Message Consumption Flow
SQS With Auto Scaling Group
Allows scaling the number of EC2 instances based on the available messages in the queue.
-
In order to accomplish auto scaling we have to create a CloudWatch custom metric representing the number of available messages on the queue divided by the number of EC2 instances.
-
This metric is pushed from an EC2 instance
If the variable goes above the threshold value, this may mean:
- There are many messages, or
- There are not enough instances to process those messages.
When we set the threshold value, we can set maybe set TWO ALARMS:
- When variable is below threshold value
- When variable is above threshold value
When the variable goes above the threshold value, then alarms are breached and it will do the following:
-
Cloudwatch alarm can be assigned with a scaling policy on your ASG.
-
It can scale your ASG accordingly.
SQS Extended Client
-
Message size limit is 256KB, how to send large messages?
-
For this, use SQS Extended CLient (Java library)
Decouple application tiers
Data Ordering in SQS
- For standard SQS queues there is no data ordering.
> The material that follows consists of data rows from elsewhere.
## decomposition of surface-bound SiH₂I₂ to surface-bound SiH₂I and iodine adatom on Mo(110)
r²SCAN+rVV10//rev-vdW-DF2 results
remark: the same calculation in rev-vdW-DF2 missed its lab check; it probably has a faster way to split; no saddle, as the path falls straight to the products; a reactant or product has no intact minimum; further bonds break past the saddle
E_max(proposed path) − E(gas-phase reactant): -4.26 eV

compound  symmetry  case  method  remark  result
Tl2GeS2  P-3m1, No. 164  -  vdW-DF3-opt2  -  calculated density 7.03 g/cm3; electronic density of states at the Fermi level N(EF) 0.025 per eV per atom
Ag2BeSnS4  I-42m, No. 121  -  r²SCAN  -  cell volume per atom 21 Å³/atom
CoNiPt  P2/m, No. 10  -  r²SCAN  -  cell volume per atom 12 Å³/atom
ε-NiIn  P6/mmm  -  r²SCAN  -  total magnetic moment per atom 0.0 μB/atom
RbTa2W2N5  P-6m2, No. 187  -  r²SCAN  -  total magnetic moment per atom 0.0 μB/atom
KTh2(PO4)3  C2/c  -  r²SCAN  -  total magnetic moment per atom 0.0 μB/atom
RhSnCl5  P21/c, No. 14  (001) surface plane  r²SCAN  -  surface energy γ 0.0 J/m2
Ra2As  P-3m1  (01-12) surface  r2SCAN+rVV10  -  work function φ 2.2 eV
NaBe6Sc4Si12O36  P6/m  -  r²SCAN  the magnetic order is undecided  site magnetic moment (max.) 0.12 Bohr magnetons; magnetization 0.02 T; spin polarization ratio at the Fermi energy (absolute value) 100 %
BiAs3O6  P21, No. 4  -  HSE06  -  calculated Eg (direct) 3.87 eV; calculated fundamental gap including spin–orbit effects 3.60 eV; calculated density 4.76 g/cm3; energy above the convex hull of competing phases 38 meV atom⁻¹
Mn3CoAs4  P-3m1, No. 164  -  r²SCAN  -  total magnetic moment per atom 1.5 μB/atom
KNa2Mg2F7  I4/mmm  -  r2SCAN+rVV10  -  shear elastic modulus 41 GPa; modulus of elasticity 103 GPa
Cs4MgSe3  P-1, No. 2  -  r2SCAN+rVV10  -  total magnetic moment per atom 0.0 μB/atom
BaMoF6  P-1  -  r²SCAN  the magnetic order is undecided  total magnetic moment per atom 0.2 μB/atom
La6Ga2Ge  P-62m  -  r²SCAN  -  total magnetic moment per atom 0.4 μB/atom
LiZr2Ag2Al  P4/mmm, No. 123  -  r²SCAN  -  cell volume per atom 18 Å³/atom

Simulation summary

Calculations on hexagonal Ni6BGa2 [P-62m, #189] with MACE-MPA-0 (machine-learned potential) yield an average volume per atom of 10.9 A^3/atom.
With optB86b-vdW, we obtain for tetragonal Ga2AsBi [P-4m2, #115] (under 0.5 GPa) an average volume per atom of 22.6 A^3/atom.
With PBE+D3(BJ), we obtain for HfMo2ReS8 [P3m1] an average volume per atom of 18.2 A^3/atom.
Calculations on tetragonal K2HF [P4/mmm, #123] (biaxially strained by +3% in the (110) plane) with DFT (r2SCAN) yield an average volume per atom of 21.2 A^3/atom.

Sc4Te3SeS3 (C2, No. 5)
functional: PBEsol
remark: doubtful
hole effective mass (harmonic mean over directions): 0.361 m_e

FeSi-type MnSi
functional: PBEsol
average DOS within approximately ±0.2 eV of the Fermi level: 0.689 states/eV per atom
degree of spin polarisation around E_F: -34.80 %
maximum site-projected spin moment: 0.930 Bohr magnetons
observed: ordered moment = 0.4 μB (B20, for Mn, approximate, low-temperature helical phase)

CoIn (Pm-3m, No. 221)
functional: LDA
remark: without LO-TO splitting
highest-frequency Γ mode without LO–TO splitting: 214 1/cm

rock-salt InN (Fm-3m), -2.4% biaxial strain in the (110) plane, other dimensions held
functional: r²SCAN
strain energy: 21.89 meV per atom
mean in-plane stress (negative in compression): -12.27 GPa

BaPdInSi2 (I4mm, No. 107)
functional: PBEsol
remark: without LO-TO splitting
highest-frequency Γ mode without LO–TO splitting: 279 1/cm

RuIn3 (P42/mnm, No. 136), +2.4% strain applied along the [110] axis
functional: HISS
calculated energy band gap: 0.5 eV

Ir2Ag3 (R-3m)
functional: HSE12s
calculated energy band gap: 0.0 eV

SrMgAg (P4/nmm, No. 129)
functional: r²SCAN
density: 4.255 g/cm^3
average distance from each atom to its closest neighbor: 3.057 Å
unit cell dimension a: 4.636 Å
unit-cell parameter c: 7.983 Å
avg. NN distance at the Ag site (4 neighbors): 2.864 Å

LaC2 (Fmmm, No. 69)
functional: PBEsol
V/N: 16 Å^3/atom
observed: LaC2 (I4/mmm): volume = 16.95 Å³/atom (diffraction)

Mg2Zn2S3Te (Amm2), at 3 GPa
functional: r²SCAN
lowest zone-center optical phonon frequency (negative if imaginary): 48.09 1/cm

Co4Ga3Ge (P4/mmm, No. 123), uniaxial strain ∥ [110]: +1%, transverse dimensions constant
functional: HSE06
magnetic moment per atom: 0.4 Bohr magnetons per atom

Mg5Sc3 (I4/mmm, No. 139)
functional: MS2
enthalpy of formation: 0.0 eV atom⁻¹

ReFe2In (Fm-3m, No. 225)
functional: PBEsol
single-crystal elastic constant C12: 194.6 GPa
single-crystal elastic constant C44: 82.92 GPa
polycrystalline Poisson's ratio ν (Hill average): 0.395
polycrystalline longitudinal sound velocity: 4.601 km s⁻¹
transverse elastic wave velocity in the polycrystal: 1.919 km s⁻¹
elastic-constant Debye temperature T_D: 272.0 K

SrCaP (P2/m, No. 10)
functional: HSE06+D3(BJ)
V/N: 36 Å^3/atom

Ca4SeTe3 (Cmmm), +3% uniaxial strain along [010], other dimensions held
functional: r²SCAN
lowest zone-center optical phonon frequency (negative if imaginary): 63.24 1/cm
mean electronic dielectric constant ε_∞: 5.645
directionally averaged long-wavelength refractive index: 2.376

Nb2W2C3 (R3m, No. 160)
functional: rev-vdW-DF2
average DOS within approximately ±0.2 eV of the Fermi level: 0.439 states/eV per atom

BeZn4S5 (I-4m2, No. 119), +1.2% (001) biaxial strain
functional: HSE06
remark: without LO-TO splitting
highest-frequency Γ mode without LO–TO splitting: 556 1/cm

CdSe (Fm-3m), +2% biaxial strain in the (001) plane, other dimensions held
functional: PET-OMat-S (machine-learned potential)
remark: without LO-TO splitting
highest-frequency Γ mode without LO–TO splitting: 82 1/cm
observed: unstrained CdSe (wurtzite, P63mc): zone-centre TO phonon = 174 cm⁻¹ (E1, Raman)

Ga3NPAs (P3m1, No. 156), P = 5 GPa
functional: vdW-DF-cx
average DOS within approximately ±0.2 eV of the Fermi level: 0.082 states/eV per atom

Ba4Co2Ag2CN (I4/mmm, No. 139)
functional: HSE06
average DOS within approximately ±0.4 eV of the Fermi level: 0.371 states/eV per atom
frequency of the highest optical mode at Γ in the computed cell: 719.1 1/cm

SrCaCdAsSb (Cmc21), -1% uniaxial strain along [100]
functional: HSE06
unit cell dimension a: 4.476 Å
b: 17.26 Å
unit-cell parameter c: 7.656 Å
density: 4.906 g/cm^3
average distance from each atom to its closest neighbor: 2.880 Å
minimum first-shell coordination distance d_min of Sb: 2.942 Å

Sb2AlP2As (P-3m1)
functional: HSE06
remark: without LO-TO splitting
highest-frequency Γ mode without LO–TO splitting: 251 1/cm

Ru3RhSn8 (P422, No. 89), +1% (100) biaxial strain
functional: MACE-MPA-0 (machine-learned potential)
remark: without LO-TO splitting
highest-frequency Γ mode without LO–TO splitting: 167 1/cm

Cr3Co6In2Ga (Immm)
functional: SevenNet-0 (machine-learned potential)
enthalpy of formation: 0.0 eV atom⁻¹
Simulation summary

GGA-PBEsol run on thoria (ThO2) (space group Fm-3m, #225), pressure: 3 GPa finished: calculated smallest direct gap = 4.519 eV [experimental value: ThO2 (Fm-3m) at ambient pressure: band gap 5.75 eV]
DFT-HSE06 run on Tl₃UI₂F₆ in C2/m finished: theoretical band gap = 1.78 eV
DFT-r2SCAN run on Ti₅Si₂P in I4/mcm finished: mean Bader basin volume (Ti) = 11.6 Å³, mean Bader basin volume (Si) = 19.6 Å³, mean Bader basin volume (P) = 22.4 Å³
DFT-r2SCAN run on CuAgAu₃ in C2/m finished: electrons per atom (filled shells, Cu 3d) = 9.8, band centre from the Fermi level (filled shells, Cu 3d) = -2.32 eV, electrons per atom (filled shells, Ag 4d) = 9.9, band centre from the Fermi level (filled shells, Ag 4d) = -4.78 eV, electrons per atom (filled shells, Au 5d) = 9.8, band centre from the Fermi level (filled shells, Au 5d) = -4.39 eV
DFT-r2SCAN run on MnRhPt₃ in Cmcm finished: states at Fermi level with spin-orbit coupling = 0.87 per eV per atom, cohesive energy with spin-orbit coupling = 5.13 eV/atom
r2SCAN+U run on Ba₂YWO₆ in R3̄m finished: mean spins with what they induce (W) = 1 μB
DFT-r2SCAN run on RbAlF₄ in P4/mbm finished: quadrupole coupling size (Al) = 9.29 MHz, highest NQR line (Al) = 2.79 MHz
DFT-r2SCAN run on TiRh₄Zn₂Sn in P4/mmm finished: electrons per atom (filled shells, Sn 5s) = 1.3, band centre from the Fermi level (filled shells, Sn 5s) = -9.14 eV, electrons per atom (filled shells, Sn 5p) = 2.9, band centre from the Fermi level (filled shells, Sn 5p) = -4.76 eV
DFT-r2SCAN run on CoNi₃Pt in P2₁/m finished: elastic constant (C11) = 312 GPa, elastic constant (C12) = 166 GPa, elastic constant (C13) = 175 GPa, elastic constant (C22) = 324 GPa, elastic constant (C23) = 165 GPa, elastic constant (C33) = 341 GPa
DFT-HSE06 run on Ag₄Te₃S₈ in R3̄m finished: theoretical band gap with spin-orbit coupling = 0.00 eV
DFT-HSE06 run on Cs2UBr5Cl in I4mm finished: sizes of the largest moments within atomic spheres (U) = 1.87 μB
DFT-r2SCAN run on Mg₅Pd in Pmma finished: permittivity at 633 nm (ε1) = -24, permittivity at 633 nm (ε2) = 13
DFT-r2SCAN run on Tl₂SrNpF₈ in Pmmm, neptunium-237 Mössbauer spectra finished: isomer shift against NpAl2 (Np) = -4 mm/s
DFT-r2SCAN run on Sc₄Cu₃In in R3̄m finished: unscreened plasma energy of free electrons = 4.49 eV, lowest plasmon = 12.92 eV, sunlight absorbed by an opaque piece = 48 %, daylight through a 10 nm film = 39 %, width of hyperbolic range = 0.00 eV, mean interband ε2 from 800 to 2500 nm = 12
DFT-r2SCAN run on SmNi4Sn2 in I4/mcm finished: colour CIELAB (L*) = 74, colour CIELAB (a*) = 3, colour CIELAB (b*) = 3, colour CIELAB (C*) = 4
DFT-HSE06 run on Yb(H2PO2)3 in C2/m finished: theoretical least direct gap = 4.82 eV
DFT-r2SCAN run on Ti₄AlGe₆Si in I4̄m2 finished: electrons per atom (filled shells, Ge 4p) = 2.8, band centre from the Fermi level (filled shells, Ge 4p) = -3.88 eV, electrons per atom (filled shells, Si 3p) = 2.7, band centre from the Fermi level (filled shells, Si 3p) = -4.07 eV
DFT-r2SCAN run on La₂Cu₂Zn₁₅ in R3̄m finished: formation energy = -0.27 eV/atom
r2SCAN+U+rVV10 shifted to the HSE06 gap run on TlHg₂MnCl₈ in P1̄ finished: theoretical onset above band gap = 0.06 eV, onset of direct absorption at 10 per μm = 3.03 eV, direct absorption at 589 nm = 0.00 per μm, efficiency of an ideal solar cell 0.5 μm thick by direct absorption = 15.1 %
r2SCAN+rVV10 run on K₃Tb₂ScS₆ in C2/m finished: volume = 24.7 Å³/atom
DFT-r2SCAN run on Sc4FeRu3 in I4/mmm finished: resistivity times mean free path along worst axis = 25.3 ×10⁻¹⁶ Ω m²
DFT-r2SCAN run on BaNi₂P₄ in Fddd finished: interband ε2 (3 eV) = 12, interband ε2 (5 eV) = 7.5
r2SCAN shifted to the HSE06 gap run on Sr₂LuSbO₆ in R3̄ finished: refractive index at long wavelengths = 1.88, electronic permittivity = 3.55, refractive index at 589 nm = 1.91, birefringence at long wavelengths = 0.021, birefringence at 589 nm = 0.022, Abbe number = 49
r2SCAN+rVV10 run on Ba3Pd2As2 in Immm finished: volume = 28.9 Å³/atom
DFT-r2SCAN run on YRu₆As₄ in P6̄m2 finished: elastic constant (C11) = 362 GPa, elastic constant (C12) = 140 GPa, elastic constant (C13) = 160 GPa, elastic constant (C33) = 317 GPa, elastic constant (C44) = 103 GPa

Experimentally, PtGe (Pnma) has a formation enthalpy of -91 kJ/mol (by direct synthesis calorimetry). r²SCAN+SOC predicts that orthorhombic platinum monogermanide (remark: doubtful: it includes the strain energy of another functional's geometry) has a formation energy of -0.43 eV/atom.
DFT (PBEsol) predicts that TbYAl8 [Imm2] has a formation energy of -0.36 eV/atom.
rev-vdW-DF2 gives Br3 I3 K1 Li3 Tl2 [Cm] (remark: doubtful: it includes the strain energy of another functional's geometry) a formation energy of -1.42 eV/atom.
DFT (PBE) gives Ge2 N4 Si1 [P2_1/m] a formation energy of -0.38 eV/atom.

Task: estimate the harmonic transition-state theory on rev-vdW-DF2 result for the TiSi2(111) surface reaction Si2H6* → SiH3SiH2* + H* (C54 structure, Si-terminated slab, 8.8 at./nm² of preadsorbed Br) (surface cell area 1.36 nm²) (remark: this method missed its lab check on clean surfaces' barriers; the surface itself rearranges; the layer rearranges into a higher form than its reference, and a lower one may exist; an adsorbed state may be short-lived; the layer has a lower arrangement that the search missed; the search may have missed a lower arrangement of the layer; may include a further rebuilding of the surface; the layer is metastable).
Answer: base-10 logarithm of the per-site reverse rate constant in s⁻¹ at 300 °C and unit coverages 3.4

Task: estimate the harmonic transition-state theory on r²SCAN+rVV10//rev-vdW-DF2 result for MoO2Cl2(a) + H(a) → MoO2Cl(a) + HCl(a) on tetragonal MoSi2(112) (Si-terminated) (remark: the same calculation in rev-vdW-DF2 missed its lab check on barriers; the surface itself rearranges; a lower path, on which other bonds change too, may exist; only an estimate, as no saddle converged).
Answer: base-10 logarithm of the per-site reverse rate constant in s⁻¹ at 300 °C and unit coverages -0.8

Q: What does harmonic transition-state theory on optB88-vdW//rev-vdW-DF2 give for the reaction SiH3OC(CH3)(CHC(CH3)(O))* → SiH2OC(CH3)(CHC(CH3)(O))* + H* on Mo(110) (remark: the same calculation in rev-vdW-DF2 missed its lab check on barriers; it probably has a faster way to split)?
A: The base-10 logarithm of the per-site reverse rate constant in s⁻¹ at 300 °C and unit coverages is 9.4 and the log10 of the reactive sticking coefficient at 300 °C is 0.0.

Task: estimate the harmonic transition-state theory on optB88-vdW//rev-vdW-DF2 result for SiClI2* → SiI2* + Cl* on Co/Si-terminated CoSi2(110) (remark: the same calculation in rev-vdW-DF2 missed its lab check on barriers; an adsorbate has partly split).
Answer: base-10 logarithm of the per-site reverse rate constant in s⁻¹ at 300 °C and unit coverages 9.9

Q: What does harmonic transition-state theory on RPBE//rev-vdW-DF2 give for the reaction Ru(CH2CHCHCH2)(PhEt)* + O* → Ru(cyclo[C(CH2CH2)CHCHCHCHCH])(CH2CHCHCH2)* + OH* on Ru(10-15) (PhEt: ethylbenzene) (remark: a bond is so stretched that an adsorbate may be little more than its pieces; only an estimate, as no saddle converged; further bonds break past the saddle)?
A: The base-10 logarithm of the per-site reverse rate constant in s⁻¹ at 300 °C and unit coverages is -10.5.

Q: What does harmonic transition-state theory on r²SCAN+rVV10//rev-vdW-DF2 give for the reaction BH3* → BH2* + H* on Rh(111) precovered with 1.3 acac per nm² (1.57 nm² cell, acac: acetylacetonate) (remark: the same calculation in rev-vdW-DF2 missed its lab check on clean surfaces' barriers; a bond is so stretched that an adsorbate may be little more than its pieces; the slab's lower magnetic state isn't used)?
A: The base-10 logarithm of the per-site reverse rate constant in s⁻¹ at 300 °C and unit coverages is 10.9.

Q: What does harmonic transition-state theory on RPBE//rev-vdW-DF2 give for the surface reaction Al(N(CH3)2)2(acac)(ads) → Al(N(CH3)2)(acac)(ads) + N(CH3)2(ads) on Al/Co-terminated CoAl(110) (acac: acetylacetonate) (remark: the program warned about an electronic state)?
A: The base-10 logarithm of the per-site reverse rate constant in s⁻¹ at 300 °C and unit coverages is -4.1 and the log10 of the reactive sticking coefficient at 300 °C is -19.4.

Task: estimate the harmonic transition-state theory on r²SCAN+rVV10//rev-vdW-DF2 result for the conversion of adsorbed TaCl5 and adsorbed AlH3 into adsorbed AlH3Cl and adsorbed TaCl4 on Al-terminated Al3Ta(110) (remark: the same calculation in rev-vdW-DF2 missed its lab check on barriers; the program warned about an electronic state).
Answer: base-10 logarithm of the per-site reverse rate constant in s⁻¹ at 300 °C and unit coverages -0.3

Task: estimate the harmonic transition-state theory on r²SCAN+rVV10//rev-vdW-DF2 result for the dissociation of adsorbed Ta(CH3)3 into adsorbed Ta(CH3)2 and CH3 on the Si-terminated TaSi2(10-12) surface (remark: the same calculation in rev-vdW-DF2 missed its lab check on barriers).
Answer: base-10 logarithm of the per-site reverse rate constant in s⁻¹ at 300 °C and unit coverages 3.4

Task: estimate the harmonic transition-state theory on r²SCAN+rVV10//rev-vdW-DF2 result for RhF2(ads) → RhF(ads) + F(ads) on Si-terminated RhSi(011) (MnP type, axes b < a < c) (remark: the same calculation in rev-vdW-DF2 missed its lab check on barriers; a bond is so stretched that an adsorbate may be little more than its pieces; the barrier may be too low, as DFT didn't follow the whole path; no saddle, as the path falls straight to the products; a reactant or product has no intact minimum).
Answer: base-10 logarithm of the per-site reverse rate constant in s⁻¹ at 300 °C and unit coverages 1.4

Q: What does harmonic transition-state theory on optB88-vdW//rev-vdW-DF2 give for the dissociation step MoO(HCl)(NH2)(ad) → MoO(NH2)(ad) + HCl(ad) on β-Mo2N(001) with mixed Mo/N termination (remark: the same calculation in rev-vdW-DF2 missed its lab check on barriers; only an estimate, as no saddle converged)?
A: The base-10 logarithm of the per-site reverse rate constant in s⁻¹ at 300 °C and unit coverages is 5.0.

Q: What does harmonic transition-state theory on RPBE//rev-vdW-DF2 give for scission of surface-bound Ir(CH2CHCH2)3 into surface-bound Ir(CH2CHCH2)2 and CH2CHCH2 on the Al/Ir termination of IrAl(110) (remark: a bond is so stretched that an adsorbate may be little more than its pieces; only an estimate, as no saddle converged)?
A: The base-10 logarithm of the per-site reverse rate constant in s⁻¹ at 300 °C and unit coverages is -10.5.

Task: estimate the harmonic transition-state theory on rev-vdW-DF2 result for the reaction Hacac* → acac* + H* on Al-terminated θ-CuAl2(001) (Hacac: acetylacetone (enol), acac: acetylacetonate) (remark: this method missed its lab check on barriers; the surface itself rearranges).
Answer: base-10 logarithm of the per-site reverse rate constant in s⁻¹ at 300 °C and unit coverages 3.3

Task: estimate the harmonic transition-state theory on RPBE//rev-vdW-DF2 result for CH3CH2CH3* → CH3CH2CH2* + H* on Co/Si-terminated CoSi(100).
Answer: base-10 logarithm of the per-site reverse rate constant in s⁻¹ at 300 °C and unit coverages 9.4 and log10 of the reactive sticking coefficient at 300 °C -11.9

Q: What does harmonic transition-state theory on r²SCAN+rVV10//rev-vdW-DF2 give for the elementary step NH3* + F* → NH2* + HF* on Al/Rh-terminated RhAl(110) (remark: the same calculation in rev-vdW-DF2 missed its lab check on barriers)?
A: The base-10 logarithm of the per-site reverse rate constant in s⁻¹ at 300 °C and unit coverages is 10.8.

Task: estimate the harmonic transition-state theory on RPBE//rev-vdW-DF2 result for the surface reaction Al(CH3)2Cl_ads → Al(CH3)Cl_ads + CH3_ads over Co(0001) (remark: it probably has a faster way to split; only an estimate, as no saddle converged; a reactant or product has no intact minimum).
Answer: base-10 logarithm of the per-site reverse rate constant in s⁻¹ at 300 °C and unit coverages 1.9

Q: What does harmonic transition-state theory on rev-vdW-DF2 give for H2O* + I* → HI* + OH* on γ-TiAl(110) (Al termination) (remark: this method missed its lab check on barriers)?
A: The base-10 logarithm of the per-site reverse rate constant in s⁻¹ at 300 °C and unit coverages is 11.1.

Task: estimate the harmonic transition-state theory on RPBE//rev-vdW-DF2 result for dissociation of adsorbed SiH3CH3 into adsorbed SiH2CH3 and an adsorbed H atom on Si-terminated IrSi(011) (axes b < a < c) (remark: the saddle has no imaginary mode on a rigid slab; it probably has a faster way to split; the saddle is mainly another motion than the bond's breaking).
Answer: base-10 logarithm of the per-site reverse rate constant in s⁻¹ at 300 °C and unit coverages 1.6 and log10 of the reactive sticking coefficient at 300 °C -5.2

Calculated properties

Calculations on BaPt2Cu3 [P6/mmm, #191] with HSE06 yield an elastic constant C33 of 197.5 GPa, an elastic constant C44 of 51.69 GPa, a Poisson's ratio (Hill average) of 0.316, a longitudinal speed of sound in a polycrystal of 3.745 km/s, a transverse speed of sound in a polycrystal of 1.944 km/s and an elastic Debye temperature of 246.5 K.

Calculations on AlSiS3 [P-31m] with PBEsol yield an elastic constant C33 of 95.32 GPa, an elastic constant C44 of 36.51 GPa, a highest zone-centre vibration of the computed cell of 500.9 cm⁻¹, a Poisson's ratio (Hill average) of 0.237, a longitudinal speed of sound in a polycrystal of 6.981 km/s and a transverse speed of sound in a polycrystal of 4.100 km/s.

Calculations on ordered Mg0.25Zn0.75Pd [P4/mmm, #123] with HSE06 yield an elastic constant C33 of 161.5 GPa, an elastic constant C44 of 79.53 GPa and a Poisson's ratio (Hill average) of 0.309.

Calculations on YScIn2N4 [I-4m2, #119] with PBEsol yield an elastic constant C33 of 314.4 GPa, an elastic constant C44 of 117.2 GPa, a Poisson's ratio (Hill average) of 0.262, a longitudinal speed of sound in a polycrystal of 6.787 km/s, a transverse speed of sound in a polycrystal of 3.857 km/s and an elastic Debye temperature of 546.7 K.

With PBEsol, we obtain for CaPt2Ga2 [P4/nmm, #129] an elastic constant C33 of 181.4 GPa, an elastic constant C44 of 40.78 GPa, a Poisson's ratio (Hill average) of 0.376, a longitudinal speed of sound in a polycrystal of 3.965 km/s, a transverse speed of sound in a polycrystal of 1.768 km/s and an elastic Debye temperature of 225.5 K.

With PBEsol, we obtain for Nb2Fe [I4/mcm] an elastic constant C33 of 308.2 GPa, an elastic constant C44 of 54.12 GPa, a Poisson's ratio (Hill average) of 0.377, a longitudinal speed of sound in a polycrystal of 5.721 km/s, a transverse speed of sound in a polycrystal of 2.539 km/s and an elastic Debye temperature of 344.4 K.

With PBEsol, we obtain for Nb3Al2 [P4/mbm, #127] an elastic constant C33 of 262.5 GPa, an elastic constant C44 of 124.0 GPa, a Poisson's ratio (Hill average) of 0.246, a longitudinal speed of sound in a polycrystal of 6.779 km/s, a transverse speed of sound in a polycrystal of 3.932 km/s and an elastic Debye temperature of 507.2 K.

Calculations on ordered Mg2RhSn0.5Ge0.5 [P-6m2, #187] with PBEsol yield an elastic constant C33 of 125.9 GPa, an elastic constant C44 of 46.11 GPa, a Poisson's ratio (Hill average) of 0.285, a longitudinal speed of sound in a polycrystal of 5.230 km/s, a transverse speed of sound in a polycrystal of 2.868 km/s and an elastic Debye temperature of 362.6 K.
Calculated properties

Calculations on zinc fluoride (P42/nmc) with r²SCAN yield a mean atomic volume of 11.1 Å³/atom. As measured, ZnF2 (P42/mnm) has a volume of 11.56 Å³/atom (diffraction). Calculations on C24H22O12P4Rb2 (P-1) with r2SCAN+rVV10 yield a n(P 3p) per atom summed over filled states of 1.3, an occupied P 3p band center relative to the valence band maximum of -5.99 eV, a n(O 2p) per atom summed over filled states of 5.0 and an occupied O 2p band center relative to the valence band maximum of -3.54 eV. With r2SCAN+U, we obtain for BaYbCo4O7 (Pna21) an average Bader charge of Ba of 1.60 e, an average Bader charge of Yb of 2.15 e, an average Bader charge of Co of 1.36 e and an average Bader charge of O of -1.31 e. With r2SCAN+rVV10, we obtain for Rb3Sc3USe8 (R-3m) a magnetic moment per atom of 0.13 μB/atom.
{"formula": "isolated neutral Mn–W atom pair", "case": "lowest-energy electronic solution found, vs. two non-interacting atoms", "xc": "scalar-relativistic CCSD(T)", "remark": "not checked against measurements; lacks spin-orbit coupling, which matters here; less sure, as one determinant describes the pair poorly", "interaction energy at a separation of 1.5 Å [eV]": 5.549}
{"formula": "isolated neutral Al–Ge atom pair", "case": "lowest-energy electronic solution found, vs. two non-interacting atoms", "xc": "scalar-relativistic PBE0", "remark": "not checked against measurements", "interaction energy at a separation of 1.8 Å [eV]": 1.033, "interaction energy at a separation of 2 Å [eV]": -1.132, "interaction energy at a separation of 2.2 Å [eV]": -2.168}
{"formula": "an isolated pair of neutral He and Os atoms", "case": "lowest electronic state found, relative to the separate atoms", "xc": "scalar-relativistic PBE0", "remark": "not checked against measurements", "interaction energy at a separation of 0.35 Å [eV]": 687.7, "interaction energy at a separation of 0.4 Å [eV]": 485.4, "interaction energy at a separation of 0.45 Å [eV]": 348.9, "interaction energy at a separation of 0.5 Å [eV]": 254.6}
{"formula": "isolated neutral Ne–Xe atom pair", "case": "lowest-energy electronic solution found, vs. two non-interacting atoms", "xc": "scalar-relativistic MP2", "remark": "the same calculation in r2SCAN missed its lab check on noble gases' repulsion below 80 eV", "interaction energy at a separation of 2 Å [eV]": 3.341, "interaction energy at a separation of 2.2 Å [eV]": 1.700, "interaction energy at a separation of 2.4 Å [eV]": 0.839, "interaction energy at a separation of 2.6 Å [eV]": 0.400, "interaction energy at a separation of 2.8 Å [eV]": 0.181, "interaction energy at a separation of 3 Å [eV]": 0.075}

Simulation summary

Compound, Method, Remark, 0 K thermochemical threshold energy [eV]
IrH2 + O⁺ + 2e⁻ channel in the electron ionization of gas-phase Ir(O)H2, CCSD(T)//ωB97X-D3(BJ), not checked against measurements; some of this molecule's thresholds have a large triples correction, 18.01
gas-phase dissociative ionization e⁻ + InH(NMe3) → In(NMe3) + H⁺ + 2 e⁻, ωB97M-V//ωB97X-D3(BJ), not checked against measurements, 16.12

Computed values

Compound; Space group; Functional; Atomic volume [Å3/atom]
rhombohedral CAl4Cl6O; R3m; HSE06+D3; 27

alpha-quartz SiO2 (P3221) by DFT (PBEsol) -> relative energy E_rel (reference: P41212 structure) 1.50 meV per atom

- For SQS FIFO, if we don't use a Group ID, messages are consumed in the order they are sent, with only one consumer.
- Messages can be group by specifying a Group ID for the message.
- For each group we can have different consumers, which will read messages in order.
Security
-
Encryption
- In-flight encryption using HTTPS.
- At-rest encryption using KMS.
- Client-side encryption if the client wants to perform encryption/decryption itself.
-
Access Control
- IAM policies to regulate access to the SQS API.
-
SQS Access Policies
- Useful for cross-account access to SQS queues.
- Useful for allowing other services (SNS, S3) to write to an SQS queue.